Swiss Prosecutor General Michael Lauber reviewed the progress of the restitution of the former regime’s frozen assets in Swiss banks during a Saturday press conference in Cairo.
He said there are CHF 590m in frozen assets for a total of 14 accused officials, including former president Hosni Mubarak, his family, and 30 legal assistance requests were presented to the Egyptian authorities since 2011 in this regard. However procedures are taking lengthy years, mainly to prove a link between the criminal verdicts issued against the accused and the frozen assets.
“I trust the Egyptian government as far as it concerns us and that is why I am here for the second time and the team around the Egyptian attorney is very cooperative,” Lauber told Daily News Egypt.

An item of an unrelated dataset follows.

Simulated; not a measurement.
{"material": "amorphous SiO₂/largely crystalline HfO₂ with an oxide layer of 75% Sr and 25% Pr", "family": "dipole layers between amorphous silica and largely crystalline hafnia", "design": {"dopant": "Sr", "codopant": "Pr", "share": 25}, "added_cations_1e14_per_cm2": {"Pr": 1.81, "Sr": 5.44}, "method": "Learned potentials made this structure. NEP89 quenched the two films, and PET-MAD relaxed them, and then, with every mass set to 25 u, melted the middle of the stack at 5000 K, held it at 3200 K for 4.5 ps, cooled it to 1400 K in 9 ps and then to 100 K, and relaxed it. r²SCAN in our DFT code at 500 eV (PAW, Γ point, dipole correction) then relaxed it for up to 12 steps, towards 0.12 eV/Å. Atoms tagged 0 stayed where the potentials put them, and those tagged 2 moved as one body. The undoped stacks' and crystalline oxides' values were calculated beforehand in our DFT code, with the same PAW files. A threshold shift is the vacuum step of a blank, which is the same stack with a layer of HfO₂, less this stack's. The learned potential is poor for open 4f shells, so it melted La in place of Pr, and only the DFT relaxation tells the two apart. There Pr is trivalent, with its 4f electrons held in the core, so their levels are left out of the gap.", "check_against_measurements": "This method missed its check: for six elements, differences between mean shifts were 0.32 V off, where 0.25 was allowed and predicting no change gives 0.44. That supports a large change's direction, and not its size. The other quantities are unchecked. No measured shift was compared for Pr. Measured with Sr alone, in other stacks: the most negative of five caps of unknown dose (Kirsch et al., Applied Physics Letters, 2008), whose shifts were 0.25 to 0.6 V in size (Sivasubramani et al., VLSI Symposium 2007).", "limits": "There is no silicon channel, gate metal or fixed charge, and the layer was put at the interface by hand. The potentials have no explicit long-range electrostatics. PET-MAD's energies favour large dipoles more than r²SCAN's do, so it probably exaggerates differences between layers. The slab's free faces can set its gap. The melt's height is fixed by an assumed volume for each oxide, which the added thickness mostly repeats.", "note": "This is one small glass. Its step scatters from glass to glass by 0.6 to 1.2 V, depending on the layer, so only the mean of many is a prediction. A state's shares are as our DFT code divides it among the atoms, and another division would give other shares.", "caution": "Some of these results are doubtful; see the notes after them.", "zero_of_the_shifts": "The blank only adds HfO₂ to HfO₂, which should shift nothing, yet its vacuum step lies 0.26 ± 0.05 V from that of the stack with no layer, for an unknown cause. So the zero of these shifts is unsure by about that much, and those from the blank were mostly more negative than the measured ones.", "threshold_shift_of_all_cells_V": {"mean": -0.888, "standard_error": 0.077, "cells": 127, "mean_from_the_stack_with_no_layer": -0.621}, "r2SCAN": {"vacuum_step_hafnia_less_silica_eV": -0.989, "slab_gap_eV": 4.219, "highest_filled_state_shares": {"O": 0.95, "Si": 0.03, "Hf": 0.01, "Pr": 0.01, "Sr": 0.01}, "lowest_empty_state_shares": {"O": 0.56, "Si": 0.04, "Hf": 0.13, "Pr": 0.05, "Sr": 0.21}, "threshold_shift_V": -0.691, "largest_force_left_eV_per_angstrom": 0.115, "dopants": {"Pr": {"effective_coordination_number": 5.55, "oxygen_bond_angstrom": 2.417, "share_of_its_oxygens_on_Si": 0.75, "share_of_its_oxygens_on_Hf": 0.25}, "Sr": {"effective_coordination_number": 5.31, "oxygen_bond_angstrom": 2.54, "share_of_its_oxygens_on_Si": 0.72, "share_of_its_oxygens_on_Hf": 0.38}}, "Si_O_Si_bridges": 40, "oxygens_on_one_Si": 16, "O_O_bonds": 0}, "structure_from_the_learned_potentials": {"cell_angstrom": [10.5, 10.5, 29.0], "elements": "O O Si O O Si O Si Si O O O Si O O O O O O O O O O Si O O O O O Si Si O Si Si O O O O Si O O O O Si Si O Si Si Si O O Si Si O Si O O O Si O O O Si O Si O O Si O O O Si O O Hf O O O Hf O Hf O O O O O O Hf O O Hf O O O O O Hf O Hf O Hf O Hf O Hf Hf O Hf Hf Hf O Hf O O Hf O O Hf O Hf O Hf O O O O O O O O Hf Hf O Hf O O O O Hf O Hf O O O O Pr O O O Sr O O Sr Sr O Pr Sr Sr O Sr O", "tags": "10111001000001111011110001100110010111100010001010000010110100100001101012122121121112211211112112221122221222212121212211221221111211122221121211111111111111111", "positions_angstrom": [[6.83, 6.992, 11.17], [4.267, 9.809, 8.677], [6.444, 1.41, 14.185], [8.119, 5.174, 13.996], [5.15, 1.689, 13.178], [1.011, 0.326, 6.63], [6.202, 9.382, 6.757], [8.11, 0.316, 11.901], [4.406, 6.244, 7.099], [1.91, 1.123, 5.529], [3.037, 5.492, 7.49], [6.726, 3.792, 5.069], [10.164, 8.204, 6.517], [1.101, 6.435, 9.835], [10.025, 3.268, 13.878], [7.39, 0.274, 13.38], [9.024, 3.702, 11.111], [7.624, 4.59, 7.487], [2.631, 8.527, 10.052], [9.553, 7.848, 16.408], [7.351, 2.772, 14.355], [2.324, 0.555, 10.381], [8.337, 10.475, 7.748], [10.288, 6.881, 9.059], [7.386, 8.302, 8.796], [2.19, 3.92, 9.316], [7.876, 9.432, 11.101], [5.408, 3.419, 7.351], [9.9, 5.67, 8.053], [2.17, 7.171, 10.826], [4.77, 7.853, 15.069], [10.489, 1.35, 7.336], [3.357, 1.663, 6.055], [2.707, 4.425, 10.802], [8.288, 2.269, 6.416], [1.43, 4.308, 11.758], [3.862, 3.4, 11.438], [4.66, 4.407, 16.449], [7.732, 7.986, 10.36], [9.252, 4.658, 5.565], [2.946, 2.609, 7.336], [0.332, 9.541, 5.904], [6.362, 8.011, 15.336], [2.288, 4.052, 7.665], [7.985, 3.82, 6.097], [8.599, 2.178, 9.051], [7.912, 2.874, 10.336], [4.647, 9.438, 7.136], [2.729, 9.994, 9.255], [0.233, 6.815, 5.882], [1.908, 10.267, 7.854], [6.268, 4.406, 8.34], [8.918, 1.454, 7.654], [4.84, 5.424, 5.733], [3.828, 2.625, 12.933], [10.433, 8.205, 8.132], [3.331, 5.957, 10.861], [6.621, 3.815, 9.822], [7.622, 9.087, 7.411], [9.23, 7.209, 10.255], [4.16, 0.255, 6.283], [5.475, 5.844, 8.307], [8.667, 3.756, 14.603], [4.175, 7.852, 6.889], [10.364, 5.351, 6.521], [8.543, 8.26, 6.358], [1.026, 4.237, 6.664], [3.817, 4.894, 15.166], [4.121, 3.875, 13.918], [4.233, 2.712, 5.139], [6.199, 0.715, 15.582], [5.255, 3.833, 5.754], [4.66, 6.21, 14.551], [6.695, 0.804, 23.87], [6.819, 2.554, 19.854], [6.698, 4.303, 23.88], [1.444, 0.802, 23.871], [5.602, 9.596, 18.312], [2.739, 9.544, 23.502], [0.364, 0.8, 20.193], [6.965, 6.098, 19.786], [9.465, 2.551, 22.111], [8.342, 9.527, 18.136], [3.091, 6.059, 18.252], [0.296, 4.344, 20.178], [9.136, 7.803, 23.923], [6.743, 6.05, 21.919], [4.294, 4.31, 18.467], [8.08, 1.026, 19.533], [6.74, 9.553, 21.913], [1.733, 6.043, 19.802], [9.033, 4.01, 16.26], [2.876, 7.81, 20.017], [2.999, 2.453, 18.105], [6.744, 2.56, 21.917], [2.24, 4.987, 15.409], [9.639, 4.432, 18.318], [1.492, 6.048, 21.919], [2.742, 2.547, 23.504], [6.696, 7.804, 23.872], [6.982, 9.576, 19.74], [0.185, 2.606, 18.219], [7.991, 9.55, 23.497], [4.212, 9.546, 22.111], [0.078, 0.801, 22.397], [7.992, 2.549, 23.501], [5.605, 7.804, 20.239], [7.992, 6.05, 23.504], [2.74, 6.045, 23.506], [0.077, 7.8, 22.398], [3.885, 7.797, 23.929], [4.267, 0.811, 18.658], [3.89, 4.296, 23.931], [2.839, 4.241, 19.968], [5.326, 7.798, 22.401], [0.348, 7.746, 20.223], [4.214, 6.048, 22.118], [9.734, 0.629, 18.325], [1.443, 7.797, 23.874], [0.081, 4.301, 22.401], [3.114, 9.646, 18.274], [1.753, 9.544, 19.823], [9.136, 0.798, 23.922], [9.463, 9.552, 22.105], [8.1, 4.064, 19.557], [3.884, 0.792, 23.924], [1.494, 2.557, 21.918], [5.588, 4.359, 20.239], [0.43, 9.465, 18.292], [5.589, 0.772, 20.292], [4.295, 7.848, 18.513], [5.331, 4.3, 22.405], [2.89, 0.86, 20.12], [1.666, 2.556, 19.747], [0.418, 6.044, 18.172], [4.216, 2.55, 22.117], [1.49, 9.548, 21.915], [9.14, 4.298, 23.925], [5.326, 0.798, 22.399], [8.093, 7.84, 19.97], [9.543, 7.811, 18.423], [1.447, 4.3, 23.879], [5.537, 2.526, 18.352], [9.464, 6.05, 22.115], [3.96, 7.802, 16.481], [8.03, 9.655, 15.704], [5.647, 6.111, 18.291], [8.348, 6.086, 18.214], [4.039, 8.757, 14.01], [7.028, 5.844, 16.162], [9.673, 0.815, 16.387], [1.531, 7.527, 12.232], [1.541, 7.123, 16.217], [0.958, 2.628, 15.706], [7.361, 1.6, 11.184], [0.577, 2.164, 11.507], [5.908, 5.327, 12.399], [9.989, 5.653, 12.314], [9.687, 0.532, 12.093], [2.667, 9.786, 12.555], [2.456, 1.811, 13.169]]}, "structure_after_r2SCAN": {"cell_angstrom": [10.5, 10.5, 29.0], "elements": "O O Si O O Si O Si Si O O O Si O O O O O O O O O O Si O O O O O Si Si O Si Si O O O O Si O O O O Si Si O Si Si Si O O Si Si O Si O O O Si O O O Si O Si O O Si O O O Si O O Hf O O O Hf O Hf O O O O O O Hf O O Hf O O O O O Hf O Hf O Hf O Hf O Hf Hf O Hf Hf Hf O Hf O O Hf O O Hf O Hf O Hf O O O O O O O O Hf Hf O Hf O O O O Hf O Hf O O O O Pr O O O Sr O O Sr Sr O Pr Sr Sr O Sr O", "tags": "10111001000001111011110001100110010111100010001010000010110100100001101012122121121112211211112112221122221222212121212211221221111211122221121211111111111111111", "positions_angstrom": [[6.822, 7.017, 11.139], [4.267, 9.809, 8.677], [6.266, 1.418, 14.01], [7.921, 5.176, 13.722], [4.988, 1.658, 12.988], [1.011, 0.326, 6.63], [6.202, 9.382, 6.757], [8.094, 0.341, 11.84], [4.406, 6.244, 7.099], [1.91, 1.123, 5.529], [3.037, 5.492, 7.49], [6.726, 3.792, 5.069], [10.164, 8.204, 6.517], [1.114, 6.459, 9.814], [9.856, 3.315, 13.668], [7.262, 0.28, 13.255], [9.036, 3.738, 11.018], [7.624, 4.59, 7.487], [2.59, 8.572, 10.088], [9.404, 7.955, 16.034], [7.15, 2.795, 14.099], [2.262, 0.605, 10.336], [8.337, 10.475, 7.748], [10.288, 6.881, 9.059], [7.386, 8.302, 8.796], [2.081, 3.937, 9.285], [7.9, 9.452, 11.052], [5.408, 3.419, 7.351], [9.9, 5.67, 8.053], [2.158, 7.187, 10.835], [4.602, 7.926, 14.716], [10.489, 1.35, 7.336], [3.357, 1.663, 6.055], [2.632, 4.458, 10.746], [8.288, 2.269, 6.416], [1.383, 4.376, 11.729], [3.757, 3.356, 11.256], [4.4, 4.535, 16.131], [7.74, 7.997, 10.346], [9.252, 4.658, 5.565], [2.946, 2.609, 7.336], [0.332, 9.541, 5.904], [6.181, 7.989, 15.073], [2.288, 4.052, 7.665], [7.985, 3.82, 6.097], [8.599, 2.178, 9.051], [7.9, 2.899, 10.308], [4.647, 9.438, 7.136], [2.727, 10.018, 9.256], [0.233, 6.815, 5.882], [1.908, 10.267, 7.854], [6.268, 4.406, 8.34], [8.918, 1.454, 7.654], [4.84, 5.424, 5.733], [3.698, 2.616, 12.756], [10.433, 8.205, 8.132], [3.315, 5.965, 10.827], [6.6, 3.831, 9.823], [7.622, 9.087, 7.411], [9.231, 7.21, 10.248], [4.16, 0.255, 6.283], [5.475, 5.844, 8.307], [8.462, 3.767, 14.352], [4.175, 7.852, 6.889], [10.364, 5.351, 6.521], [8.543, 8.26, 6.358], [1.026, 4.237, 6.664], [3.58, 4.983, 14.827], [4.002, 3.904, 13.678], [4.233, 2.712, 5.139], [6.002, 0.753, 15.41], [5.255, 3.833, 5.754], [4.413, 6.29, 14.204], [6.389, 0.936, 23.475], [6.512, 2.673, 19.469], [6.392, 4.436, 23.485], [1.138, 0.934, 23.476], [5.31, 9.711, 17.936], [2.433, 9.676, 23.107], [0.069, 0.929, 19.809], [6.677, 6.227, 19.404], [9.159, 2.684, 21.716], [8.063, 9.619, 17.758], [2.796, 6.189, 17.865], [-0.01, 4.476, 19.801], [8.831, 7.936, 23.528], [6.437, 6.182, 21.524], [3.994, 4.437, 18.127], [7.768, 1.148, 19.126], [6.434, 9.686, 21.518], [1.443, 6.175, 19.418], [8.755, 4.06, 15.988], [2.584, 7.946, 19.622], [2.68, 2.587, 17.694], [6.438, 2.692, 21.522], [1.998, 5.058, 15.02], [9.353, 4.549, 17.978], [1.186, 6.18, 21.524], [2.436, 2.68, 23.109], [6.39, 7.937, 23.477], [6.683, 9.696, 19.354], [-0.11, 2.718, 17.865], [7.685, 9.682, 23.102], [3.906, 9.678, 21.716], [-0.228, 0.934, 22.002], [7.686, 2.682, 23.106], [5.31, 7.938, 19.846], [7.686, 6.183, 23.109], [2.435, 6.178, 23.111], [-0.229, 7.933, 22.003], [3.579, 7.93, 23.534], [3.984, 0.935, 18.248], [3.584, 4.428, 23.536], [2.532, 4.366, 19.594], [5.02, 7.93, 22.006], [0.051, 7.862, 19.829], [3.908, 6.18, 21.723], [9.442, 0.747, 17.949], [1.138, 7.93, 23.479], [-0.225, 4.433, 22.006], [2.817, 9.78, 17.864], [1.477, 9.685, 19.433], [8.83, 0.93, 23.527], [9.157, 9.684, 21.71], [7.779, 4.191, 19.174], [3.578, 0.925, 23.529], [1.188, 2.69, 21.522], [5.279, 4.483, 19.857], [0.144, 9.595, 17.93], [5.285, 0.9, 19.893], [4.012, 7.98, 18.126], [5.025, 4.432, 22.01], [2.606, 0.996, 19.713], [1.371, 2.674, 19.366], [0.142, 6.15, 17.793], [3.911, 2.682, 21.722], [1.184, 9.681, 21.52], [8.834, 4.431, 23.53], [5.02, 0.93, 22.004], [7.802, 7.964, 19.596], [9.284, 7.918, 18.067], [1.141, 4.433, 23.484], [5.231, 2.659, 17.97], [9.158, 6.183, 21.72], [3.704, 7.936, 16.078], [7.837, 9.636, 15.391], [5.354, 6.235, 17.927], [8.07, 6.215, 17.836], [4.045, 8.88, 13.602], [6.706, 5.792, 15.842], [9.45, 0.884, 16.019], [1.476, 7.502, 12.234], [1.308, 7.19, 15.851], [0.823, 2.674, 15.458], [7.344, 1.628, 11.139], [0.498, 2.252, 11.394], [5.77, 5.336, 12.194], [9.921, 5.688, 12.298], [9.662, 0.561, 12.083], [2.366, 9.845, 12.488], [2.294, 1.87, 13.055]]}, "notes_on_the_results": {"known_limit": "Where our DFT code holds a lanthanide's 4f shell in the core, it uses pslibrary's PAW files with an added f projector. That projector was set by agreement with VASP, so a repeat in VASP isn't wholly independent. "}, "run_times": ["melt and quench of 2 cells with the learned potential PET-MAD, 64 runs (161 atoms): 2,069 to 5,123 s each on 4 vCPUs (AMD EPYC, Intel Xeon).", "r²SCAN relaxation in our DFT code, 127 runs (161 atoms): 134 to 1,292 s each on 16 vCPUs (AMD EPYC, Intel Xeon).", "HSE06 single point in our DFT code, 4 runs (161 atoms): 418 to 782 s each on 16 vCPUs (AMD EPYC, Intel Xeon)."]}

A meeting was held with Lauber’s Egyptian counterpart Nabil Sadek later during the day to discuss next steps in the process. “[Saturday’s] meeting with my Egyptian counterpart was very fruitful and indicated there is a will to follow the legal path in returning funds,” Lauber said.
According to Lauber, he understands that Egyptians believe that something went wrong and they want justice and need their money back but as a lawyer, he needs to prove this through court decisions since the lawyers of the defendants claimed the opposite is true.

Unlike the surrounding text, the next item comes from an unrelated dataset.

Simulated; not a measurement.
{"material": "amorphous Al₀.₈La₀.₂O₁.₅ on monolayer WSe₂", "family": "amorphous insulators on monolayer channels", "design": {"channel": "WSe2", "host": "Al", "guest": "La", "share": 0.2, "nitrogen": 0}, "what": "one periodic stack of amorphous Al₀.₈La₀.₂O₁.₅ and monolayer WSe₂, with two interfaces", "formula": "Al43La11W12H8O85Se24", "method": "A stack is periodic, with one perfect trigonal prismatic sheet of 12 formula units between the two faces of a film of the insulator. The film was melted and quenched alone by the learned potential PET-MAD, with every mass set to 25 u, and four hydrogens on each face, which extra anions balance (two H₂O in an oxide). Restraints kept it within 21 Å, the anions apart, and each hydrogen on an anion near its face. That potential, with D3's dispersion, laid the sheet on the film and set the stack's height. Then r²SCAN+rVV10 relaxed its atoms for up to about eight steps at Γ, and r²SCAN at one other k-point lined up the sheet and the film's middle by the potentials at their atoms. The insulator's edges are medians over 6 cells of the glass alone, which PET-MAD quenched and r²SCAN relaxed. They are from PBE0 with 1/ε∞ of exact exchange, in one snapshot of PET-MAD's zero-point and 300 K vibrations. The sheet is cut from the 2H crystal, as r²SCAN+rVV10 relaxes that. Its edges are the free sheet's in HSE06, each moved as spin–orbit coupling moves r²SCAN's. The code is our DFT code, but for the crystal, the spin–orbit shifts and the glass's ε∞, which are VASP's.", "check_against_measurements": {"summary": "This method failed its check, against 20 barriers for holes by photoemission on MoS₂ and WS₂ of one or more layers. A change of insulator was 1.31 eV off (root mean square), where 0.5 was allowed and predicting no change gives 1.28. The values were 1.0 eV off, and the worst, one each of TiO₂ and ZnO, 2.5 eV. Three changes of channel on silica were 0.95 eV off, against 0.57. Six conduction edges by internal photoemission were from 0.4 eV too low to 1.4 eV too high. These figures are from before hydrogen was tethered to the anions in the melt. The channel's gap, which the barrier for electrons subtracts, is unchecked, as are the density, the permittivity and the bonds.", "properties": {}}, "caveats": ["The barriers rest on the dipoles of the film's faces, which the potential and the assumed amount of hydrogen set, and the standard errors leave that out. The potential feels no long-range field, and nothing keeps a film unpolarised. So a stack's barriers are for the film's middle, between faces whose own can differ by 2 eV. An insulator that is grown on a sheet may meet it quite differently, and its screening of the sheet's gap isn't included.", "A stack has a gap if r²SCAN gives it over 0.3 eV at its one k-point. The others are averaged in, and the mean is unsound if they are the majority.", "By our own rule, a cell is partly crystallised if its cations' strongest Bragg peak is over half a perfect crystal's. Glassy ones have 0.15 to 0.4 of it, and some lie between.", "The hybrid's gaps of these glasses can miss those of real films by about 2 eV either way. Silica's is 9.9 eV against a measured 8.9 (Afanas'ev and Stesmans, 2000).", "The quick quench leaves defects in some films, such as molecules of water, or silicon with under four anions."], "this_stack": {"electron_barrier_ev": 2.227, "hole_barrier_ev": 2.735, "r2scan_gap_at_one_k_point_ev": 2.282}, "mean_of_all_stacks": {"electron_barrier_ev": 1.882, "hole_barrier_ev": 3.079, "percent_with_a_gap": 100.0}, "partly_crystallised": false, "strongest_bragg_peak_of_the_cations": 0.165, "closest_pair_across_without_hydrogen": {"atoms": "Se–O", "angstrom": 2.85}, "hydrogens_on_no_anion": 0, "oxygens_with_two_or_more_hydrogens": 0, "quench_ps": 14.7, "structure_from_learned_potential": {"lattice_angstrom": [[11.424, 0.0, 0.0], [-5.712, 9.894, 0.0], [0.0, 0.0, 27.199]], "sites_fractional": [["W", 0.1483, 0.6715, 0.0605], ["Se", 0.816, 0.3385, 0.9991], ["Se", 0.8171, 0.3397, 0.1216], ["W", 0.3167, 0.0076, 0.061], ["Se", 0.983, 0.6722, 0.9989], ["Se", 0.9821, 0.6724, 0.1212], ["W", 0.1502, 0.1726, 0.0598], ["Se", 0.8177, 0.8398, 0.9982], ["Se", 0.8157, 0.8386, 0.1199], ["W", 0.3152, 0.5042, 0.0587], ["Se", 0.9837, 0.173, 0.9985], ["Se", 0.9833, 0.1722, 0.1212], ["W", 0.4837, 0.8397, 0.06], ["Se", 0.1482, 0.5054, 0.9989], ["Se", 0.1504, 0.5051, 0.1211], ["W", 0.4832, 0.3389, 0.0599], ["Se", 0.1513, 0.0061, 0.9989], ["Se", 0.1485, 0.006, 0.1215], ["W", 0.6497, 0.672, 0.0588], ["Se", 0.3167, 0.3376, 0.9982], ["Se", 0.3165, 0.3401, 0.1208], ["W", 0.8175, 0.0066, 0.0596], ["Se", 0.4828, 0.6732, 0.9975], ["Se", 0.4815, 0.6708, 0.1192], ["W", 0.6499, 0.1732, 0.0606], ["Se", 0.316, 0.8407, 0.0012], ["Se", 0.3167, 0.8384, 0.1214], ["W", 0.8159, 0.5053, 0.06], ["Se", 0.4833, 0.172, 0.9992], ["Se", 0.4839, 0.1738, 0.122], ["W", 0.9839, 0.8396, 0.0597], ["Se", 0.6499, 0.5044, 0.9983], ["Se", 0.6493, 0.5072, 0.1207], ["W", 0.9826, 0.3385, 0.0601], ["Se", 0.6497, 0.0074, 0.9994], ["Se", 0.6507, 0.0051, 0.121], ["O", 0.6556, 0.4855, 0.4977], ["O", 0.908, 0.2895, 0.587], ["O", 0.5595, 0.9406, 0.4915], ["O", 0.0304, 0.5344, 0.8893], ["O", 0.1396, 0.4756, 0.4566], ["O", 0.9885, 0.768, 0.701], ["O", 0.6871, 0.6545, 0.3394], ["O", 0.6557, 0.8549, 0.5748], ["La", 0.4348, 0.0623, 0.7632], ["O", 0.3599, 0.2553, 0.6159], ["O", 0.6979, 0.8848, 0.2868], ["Al", 0.8917, 0.5982, 0.6742], ["O", 0.7742, 0.2961, 0.3613], ["O", 0.9338, 0.9453, 0.6058], ["Al", 0.5437, 0.8004, 0.5244], ["O", 0.5373, 0.6092, 0.8159], ["Al", 0.6668, 0.4264, 0.5575], ["O", 0.3558, 0.0115, 0.5891], ["Al", 0.2347, 0.9643, 0.5431], ["Al", 0.1072, 0.0792, 0.6086], ["O", 0.7654, 0.1025, 0.6649], ["Al", 0.3906, 0.4051, 0.5849], ["Al", 0.2202, 0.5715, 0.7708], ["Al", 0.6854, 0.5929, 0.8161], ["O", 0.1539, 0.0151, 0.6598], ["O", 0.5567, 0.1742, 0.4423],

He said the court decisions take a long time in Swiss courts as well, not only in Egypt but the complicated political situation in Egypt has also stalled the progress.
Eight judicial committees were formed since 2011 to follow up on the money smuggled to foreign private banks, including Swiss banks, but all of them failed to retain control of the funds since most of the corruption-related charges against Mubarak-regime figures have been dismissed.
However, in early January, the Court of Cassation rejected an appeal issued by Mubarak and his two sons, Gamal and Alaa, on an earlier verdict for three years and four years in prison respectively in May 2015, on charges of embezzling state funds that they claimed to be using for renovating presidential palaces.
Head of the anti-corruption unit at the Egyptian Initiative for Personal Rights (EIPR) Osama Diab told Daily News Egypt that “the verdict has nothing to do with the smuggled funds in Switzerland. Switzerland has chosen the hardest and most conventional legal way to return the funds”.
According to Diab, the organised crime investigations that were launched earlier by the Swiss authorities could have facilitated the process, but now that they decided to close the investigations, the process may take many years and have no real impact.
He further clarified that, if returned, the funds belonging to Mubarak will make only up to approximately 2.6% of the total smuggled funds.
Meanwhile, Egypt’s constant change of judicial committees following up on this issue with almost every cabinet reshuffle and with every new justice minister in particular impacts foreign governments’ faith in taking further procedures, according to Diab.
A former member of one of the judicial committees formed to restore funds told Daily News Egypt, on condition of anonymity, that the legal framework is notoriously time-consuming and the delay does not imply any shortcoming, whether from the Egyptian or Swiss side. Moreover he denied that there may be any other causes behind the delay, except the legal process.
Lauber’s Saturday statements provoked a negative response from Mubarak supporters. They republished a statement on their official Facebook page a statement issued from the Central Bank of Egypt in 2011, which said that no funds were transferred by Mubarak abroad after the 25 January Revolution, as an order was issued freezing their assets.
In a previous study by the International Consortium of Investigative Journalism (ICIJ), it was revealed that the wealth of the trade minister under Mubarak’s rule, Rachid Mohamed Rachid, in HSBC’s Swiss private bank alone had reached $31m.
The money was hidden in 10 separate secret bank accounts, under the name of a company in the Cayman Islands. The documents also revealed the role played by America’s Citigroup in managing and hiding Rachid’s money through subsidiary companies and banks it owns in the UK, Switzerland and the Cayman Islands.
A copy of HSBC’s response to the leaked documents provided to Daily News Egypt stated: “It is unclear if the integrity of the data has been preserved, or even if the original data itself was complete and accurate.”
“Falciani systematically and deliberately downloaded details of accounts and clients which they described as a blatant criminal violation of Swiss law,” the statement read, referring to Hervé Falciani, the Italian whistleblower who was jailed in November for the biggest banking leak in history. The leak exposed wrongdoing on the part of HSBC’s Swiss private bank.
However the bank announced that it has amended its terms and conditions to combat money laundering and tax fraud.